Degrees of Badness

Fast Five is more of a heist flick than a car movie, but it's also a shoddy attempt at creating an anti-hero.

Degrees of Badness
Paul Walker has baby blue eyes. How could he possibly be bad?

Where have all the cowboys gone, anyway? I’ve gotten behind most of the Fast & Furious movies because — with the exception of the appalling Tokyo Drift — they’ve been packed with thrillingly staged action and peopled with protagonists who walk that bad-boy line cagily enough to make rooting for them a guilty pleasure.

But something is off in Fast Five (aka Fast and Furious 5: Rio Heist, aka 5ast and 5urious … someone please make it stop).

Maybe it’s me. Maybe I’m getting too old for this shit. Or maybe this was the only place left for the Furious franchise to go. I started getting rubbed the wrong way — and lemme tell ya, that’s really uncomfortable — at the film’s opening gambit, in which former cop, former FBI agent, and current criminal Brian O’Conner (Paul Walker) and his main squeeze, Mia (Jordana Brewster), bust her brother and Brian’s pal Dominic Toretto (Vin Diesel) off a prison bus, after he’s been sent up for 25 years to life with no possibility of parole. If I’m remembering my Fast & Furious correctly — and I believe I am — it’s not like he doesn’t deserve it. It’s not like Dom was wrongly convicted — he’s just, I dunno, too cool for prison? He is Vin Diesel, after all.
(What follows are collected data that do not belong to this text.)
| Crystal | Symmetry | Functional | Resistivity × MFP, worst axis [×10⁻¹⁶ Ω m²] |
|---|---|---|---|
| Sc4TiN4 | #87 | DFT (r2SCAN) | 28.3 |
| Sc5Sb4Te | #87 | r²SCAN+rVV10 | 31.6 |
| LaPd6Sn4 | #187 | DFT (r2SCAN) | 22.6 |
| ZrHg2In | #123 | DFT (r2SCAN) | 20.6 |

Simulation summary

Task: estimate the r2SCAN result for Cu2FeGeS4 (I-42m).
Answer: gravimetric heat capacity at constant volume (298 K) 0.468 J g⁻¹ K⁻¹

First-principles data

At the GGA-PBE level, AlVO4 (I-4m2, no. 119) (+1% (100) biaxial strain) (remark: doubtful) shows a mean electron effective mass of 0.45 m_e.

{"formula": "Co2TiSi", "sg": "Fm-3m", "xc": "rVV10", "spin moment at the Co site [μ_B]": 1.02, "spin moment at the Ti site [μ_B]": 0.01}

{"compound": "ordered Ta₃W₀.₅Mo₀.₅", "space_group": "No. 139", "system": "(100) surface, 4.6 Å film", "method": "DFT (PBEsol)", "WF [eV]": 4.68}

Next on the agenda is a massive bus crash — in which Chris Morgan’s script delights in letting us know that, despite the horrificness of the accident that director Justin Lin stages for our viewing pleasure, there were no fatalities! Hooray!

What happens next is what really bothers me. See, Brian and Mia end up down in Rio, which is where it’s at these days, apparently, and where they hook up with Dom and some other pals from the old neighborhood and decide to do a job heisting fancy-schmancy sports cars from a moving train. Oh yessiree, the racing alongside a moving train and busting in with blowtorches and whatnot is all very exciting. But there comes a moment when Dom is about to make his escape (with the most special car in the batch, natch), and in run a couple cops bent on stopping the heist. Dom is cornered; he is absolutely, most definitely caught ... except then one of the bad-bad guys with whom Dom and Co. are working with shoots the cops dead. And now good-bad guy Dom can escape.
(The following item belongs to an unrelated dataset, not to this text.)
First-principles data

When Ca4IrZn in C2/c, monoclinic is calculated with HSE06, the calculated energy band gap is 0.00 eV.
We ran PBEsol on the Zr_Al defect (site 2 of 2) in CaAl2O4 (calcium monoaluminate) in P2_1/m, monoclinic (1 of 8 replaced) (remark: doubtful: differences from other cells or methods may come from unequal k-meshes, smearings or other settings) and found that its largest single-site spin moment (m_max) is 0.253 μB.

This becomes “A Thing” throughout the rest of the film. When super-badass cop Hobbs (Dwayne Johnson, pumped up to a terrifying degree) arrives to arrest Dom and Brian and Mia, local cop Elena (Elsa Pataky), Hobbs’ translator, becomes convinced that Dom cannot possibly be That Bad. She’s not wrong: Dom is indeed not That Bad. The movie chickens out when it allows Dom to benefit from the deaths of those cops while also allowing him the golden badge of Not That Bad for not having actually shot them himself.

That sourness lingers over the rest of the film. At least for me. But it does seem as if the rest of the film would have fallen on its face anyway, out of sheer laziness. Your ass is already in the seat, so who cares if the film skips over most of the actual street racing that made the first movies so ridiculously exciting? Who cares if, in its place, we get a shoddy Ocean’s 11 heist knockoff? Who cares if the Robin Hood aspect — the gang is heisting a drug dealer’s millions — gets lost in a level of civic destruction that would make Michael Bay blush? Who cares if the unintentional subtextural homoeroticism makes you roll your eyes and just wish that the Rock and Vin Diesel would just f--- already and get over it?

This might be the worst thing, thematically speaking, in a movie that revels in its own soullessness: The big moment of triumph comes when Dom doesn’t kill a federal officer just to watch him die ... after we’ve spent the whole movie supposedly in his thrall because he’s absolutely, definitely not the kind of man who would do such a thing.